In the previous code snippet, the following takes place:

  1. We load a text file using the built-in sc.textFile() method, which reads all of the text files at the specified location, splits them into individual lines, and returns an RDD of lines or strings.
  2. Then, we apply the flatMap() higher-order function to the RDD of lines and supply it with a function that instructs it to take each line and split it based on a white space. The lambda function that we pass to flatMap() is simply an anonymous function that takes one parameter, a line, and returns individual words as a list. By means of the flatMap() and lambda() functions, we are able to transform an RDD of lines into an RDD of words.
  3. Then, we use the map() function to assign a count of 1 to every individual word.
  4. Finally, we use the reduceByKey() higher-order function to sum up the count of similar words occurring multiple times.
  5. Once the counts have been calculated, we make use of the take() function to display a sample of the final word counts.
  6. Although displaying a sample result set is usually helpful in determining the correctness of our code, in a big data setting, it is not practical to display all the results on to the console. So, we make use of the saveAsTextFile() function to persist our finals results in persistent storage.

    Important note

    It is not recommended that you display the entire result set onto the console using commands such as take() or collect(). It could even be outright dangerous to try and display all the data in a big data setting, as it could try to bring way too much data back to the driver and cause the driver to fail with an OutOfMemoryError, which, in turn, causes the entire application to fail.

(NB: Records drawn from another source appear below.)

Simulation summary

Co₆Fe₃Al₂In (space group Immm, #71), ε_[100] = -2.25%, uniaxial by DFT-HSE06 => theoretical E_gap 0.0 eV
YbPdAs (space group P-62m), at 2 GPa by DFT-HSE06 (remark: 4f levels left out) => theoretical E_gap 0.0 eV
In₃CdBi (space group P2₁/m, #11) by AM05 => theoretical E_gap 0.0 eV
C₄H₁₁NO₂S (space group Pmn2₁, #31), [100], [001] shear strain component = +3.38% by GW (G₀W₀@HSE06) => theoretical E_gap 9.4 eV
Zr₄SiN₅ (space group R-3m, #166) by WC => theoretical E_gap 0.0 eV
SrLa2TiO6 (space group R-3) by DFT-r2SCAN => theoretical E_gap 3.6 eV
Pd3Pt2Ni3 (space group R3m), at 8 GPa by DFT-r2SCAN => theoretical E_gap 0.0 eV
ScPdSn (space group P-62m), -2% uniaxial strain along [0001] by WC => theoretical E_gap 0.0 eV
K₂SeCl₂Br₄ (space group I4/m, #87) by DFT-HSE06 => theoretical E_gap 2.8 eV
InNiGaF₆ (space group P312, #149) by DFT-HSE06 => theoretical E_gap 4.6 eV
Sr₃ZrTi₂O₉ (space group P-3m1, #164), at the lattice parameters of Ba₃ZrTi₂O₉ by evGW0@r²SCAN => theoretical E_gap 4.1 eV
chalcopyrite CdGeP2 (space group I-42d), +0.8% biaxial strain in the (110) plane by DD-r²SCANH => theoretical E_gap 1.6 eV [measured: CdGeP2 (chalcopyrite, I-42d): band gap = 1.72 eV (300 K, direct, undoped)]
Hg3SeTe2 (space group Cm), Imm2 order by DFT-HSE06 => theoretical E_gap 0.0 eV
Y2O2Te (space group I4/mmm) by DFT-PBEsol => theoretical E_gap 1.0 eV
ZrTiV₃Ir (space group R3m, #160) by HSE03 => theoretical E_gap 0.0 eV
pyrite TiO₂ by evGW@r²SCAN => theoretical E_gap 3.0 eV [measured: TiO2 (TiO2(B)): band gap = 3.0 eV (n-type)]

DFT results

ZrFe6Ge6 (space group P6/mmm), +2.4% biaxial strain in the (11-20) plane
functional: r2SCAN
strain normal to the (11-20) plane: -1.055 %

First-principles data

cubic tantalum metal (space group Im-3m), dilute Fe impurity by r2SCAN (remark: it replaces Ta) => heat of solution from its element 0.39 eV, heat of solution at saturation 0.58 eV, change of volume -7.3 Å³ per solute atom, solute moment 1.7 μB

| compound | symmetry | system | functional | result |
|---|---|---|---|---|
| MgSiO₃ (magnesium metasilicate) | No. 155 | - | WC | conduction-band effective mass 0.37 m_e |
| Al1 Ga2 N4 Sc1 | No. 111 | +1% (001) biaxial strain, out-of-plane dimension fixed | DFT-PBEsol | harmonic mean of the directional hole effective masses 1.681 m_e; strain energy per atom 2.652 meV per atom; avg. in-plane stress (+ = tension) 3.719 GPa |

We ran r2SCAN+U on manganese indium protactinium oxide (MnInPaO6) [P312] and found that its average electron effective mass is 11.00 m₀. We ran DFT-r2SCAN on KSF5 [Pnma] and found that its average electron effective mass is 1.40 m₀. When manganese tantalum vanadium oxide (MnTaVO6) [P-31c] is calculated with r2SCAN+U, the average electron effective mass is 5.80 m₀. We ran DFT-r2SCAN on sodium pentasulfide (Na2S5) [Pba2] and found that its average electron effective mass is 0.81 m₀. We ran r2SCAN+rVV10 on aluminum selenide (Al2Se5) [C2/m] and found that its average electron effective mass is 0.33 m₀. We ran DFT-r2SCAN on neodymium gadolinium gold oxide (Nd2GdAuO6) [P-1] and found that its average electron effective mass is 1.90 m₀. When Cu2ZnSiSe2S2 [Fmm2] is calculated with DFT-r2SCAN, the average electron effective mass is 0.20 m₀. We ran DFT-r2SCAN on K3Rh2IrSe6 [C2/m] and found that its average electron effective mass is 0.40 m₀. When Zn2SeS [R3m] is calculated with DFT-r2SCAN, the average electron effective mass is 0.17 m₀. When terbium erbium iodide (TbErI6) [C2] is calculated with r2SCAN+rVV10, the average electron effective mass is 0.79 m₀. We ran r2SCAN+U on sodium cobalt oxide (Na5Co2O5) [C2/c] and found that its average electron effective mass is 26.00 m₀. When ErCo(CN)6·4H2O [Cmcm] is calculated with r2SCAN+rVV10, the average electron effective mass is 23.00 m₀.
Calculated properties

## B2 FeSi, at 12 GPa
HSE03 results
remark: doubtful: the average over energy may be far from the value at the Fermi level itself, and can even change the other way
mean density of states in a window of roughly ±0.2 eV centred on EF: 0.126 states/eV per atom

## TaVNi6 in Cmmm
r2SCAN results
mean density of states in a window of roughly ±0.2 eV centred on EF: 0.525 states/eV per atom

WC predicts that CsCdSb (P4/nmm) has a density of states within about 0.2 eV of the Fermi level of 0.103 states/eV per atom.
PBE+U gives Tb2EuPd3 (Pnma) a volume of 23.9 Å³/atom.
DFT-PBEsol predicts that ordered AgGa₀.₅Al₀.₅S₂ (I-4, No. 82) has a static permittivity of 9.2.
DFT-PBEsol predicts that Ti4Mo2AlSn (R-3m) has a density of states within about 0.2 eV of the Fermi level of 0.540 states/eV per atom.
DFT-HSE06 predicts that an isolated sheet of Bi₂GeTe₄ has a calculated band gap of 1.36 eV.
PET-OMAD-S (machine-learned potential) predicts that C₅GePb₆ (Pmm2, No. 25) has a volume of 20.1 Å³/atom.
DFT-PBE gives an isolated sheet of ordered ReS₁.₅Se₀.₅ (at the lattice parameters of W₂S₃Se) (remark: doubtful) a work function of 4.38 eV.
CHGNet 0.3.0 (machine-learned potential) predicts that ordered Zn₀.₅Cd₀.₅Co₂O₄ (F-43m, No. 216) has a lowest optical phonon at the zone centre (negative if imaginary) of 92.55 cm⁻¹.
optB88-vdW gives MnPS3 (C2/m) (remark: not the ground state) a largest spin moment on one atom of 4.298 μB. When it is measured, the ordered moment is 4.43 μB (monoclinic layered, antiferromagnetic, for Mn, neutron powder diffraction).
MACE-MPA-0 (machine-learned potential) predicts that GdOPZn (R-3m, No. 166) (uniaxial strain ε = -0.5% along [1-100]) has a volume of 17.1 Å³/atom.
DFT-PBEsol predicts that an isolated sheet of SeTeW (remark: doubtful) has an ionization energy of 4.67 eV.
rVV10 gives ordered Hf₀.₅Zr₀.₅O₂ (Pc, No. 7) (at 8 GPa) (remark: doubtful) a mean electron mass of 1.59 m_e.
PBE+D4 gives an isolated sheet of P a mean in-plane Young's modulus of the sheet of 57.72 N/m.
PET-MAD-S 1.6 (machine-learned potential) predicts that Ge₂SiZr (R3m, No. 160) (remark: without LO-TO splitting) has a top optical phonon of 342 cm-1.
DFT-PBEsol predicts that Mg₃MnO₄ (Pm-3m, No. 221) has a volume of 9.7 Å³/atom.
DFT (LDA) predicts that NbNi₄Ti (F-43m, No. 216) (remark: doubtful: it includes the strain energy of another functional's geometry) has an energy of formation of -0.30 eV/atom.
DFT-r2SCAN gives Na₃Sb (Pmm2, No. 25) (at 4 GPa) a calculated band gap of 0.00 eV. In experiments on Na3Sb (α, P63/mmc) at ambient pressure, the band gap is 1.1 eV.
SCAN gives HfTi3O8 (P-4m2) a calculated smallest direct gap of 2.632 eV.
B3LYP gives O₆Pb₂SnTi (P4mm, No. 99) a calculated band gap of 3.86 eV.
DFT-r2SCAN gives N₂TiV (Pmm2, No. 25) (+1% (010) biaxial strain) a volume of 9.3 Å³/atom.
MACE-MPA-0+D3(BJ) (machine-learned potential) predicts that Ag₆CuLiO₄ (C2, No. 5) has a volume of 14.1 Å³/atom.
DFT-PBE predicts that VSeS (P-6m2) (on the lattice of MoSeS) has a net moment of 0.28 μB/atom.
SevenNet-0 (machine-learned potential) gives GeO₈Zr₃ (Cm, No. 8) a volume of 14.0 Å³/atom. Experimentally, GeO8Zr3 (I-42m) has a volume of 10.91 Å³/atom (diffraction).
GFN1-xTB (tight binding) predicts that ordered Ga₀.₇₅Al₀.₂₅N (Cm, No. 8) (+2% (100) biaxial strain) has an energy relative to the unstrained cell of 6.544 meV/atom and a mean in-plane stress, positive in tension of 3.945 GPa.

    Therefore, it is recommended that you use take() with a very small result set, and use collect() only when you are confident that the amount of data returned is, indeed, very small.

Let's dive deeper into the following line of code in order to understand the inner workings of lambdas and how they implement Data Parallel Processing along with higher-order functions:

words = lines.flatMap(lambda s: s.split(" "))

In the previous code snippet, the flatMmap() higher-order function bundles the code present in the lambda and sends it over a network to the Worker Nodes, using a process called serialization. This serialized lambda is then sent out to every executor, and each executor, in turn, applies this lambda to individual RDD partitions in parallel.

Important note

Since higher-order functions need to be able to serialize the lambdas in order to send your code to the Executors. The lambda functions need to be serializable, and failing this, you might encounter a Task not serializable error.

In summary, higher-order functions are, essentially, transferring your data transformation code in the form of serialized lambdas to your data in RDD partitions. Therefore, instead of moving data to where the code is, we are actually moving our code to where data is situated, which is the exact definition of Data Parallel Processing, as we learned earlier in this chapter.

Thus, Apache Spark along with its RDDs and higher-order functions implements an in-memory version of the Data Parallel Processing paradigm. This makes Apache Spark fast and efficient at big data processing in a Distributed Computing setting.

The RDD abstraction of Apache Spark definitely offers a higher level of programming API compared to MapReduce, but it still requires some level of comprehension of the functional programming style to be able to express even the most common types of data transformations. To overcome this challenge, Spark's already existing SQL engine was expanded, and another abstraction, called the DataFrame, was added on top of RDDs. This makes data processing much easier and more familiar for data scientists and data analysts. The following section will explore the DataFrame and SQL API of the Spark SQL engine.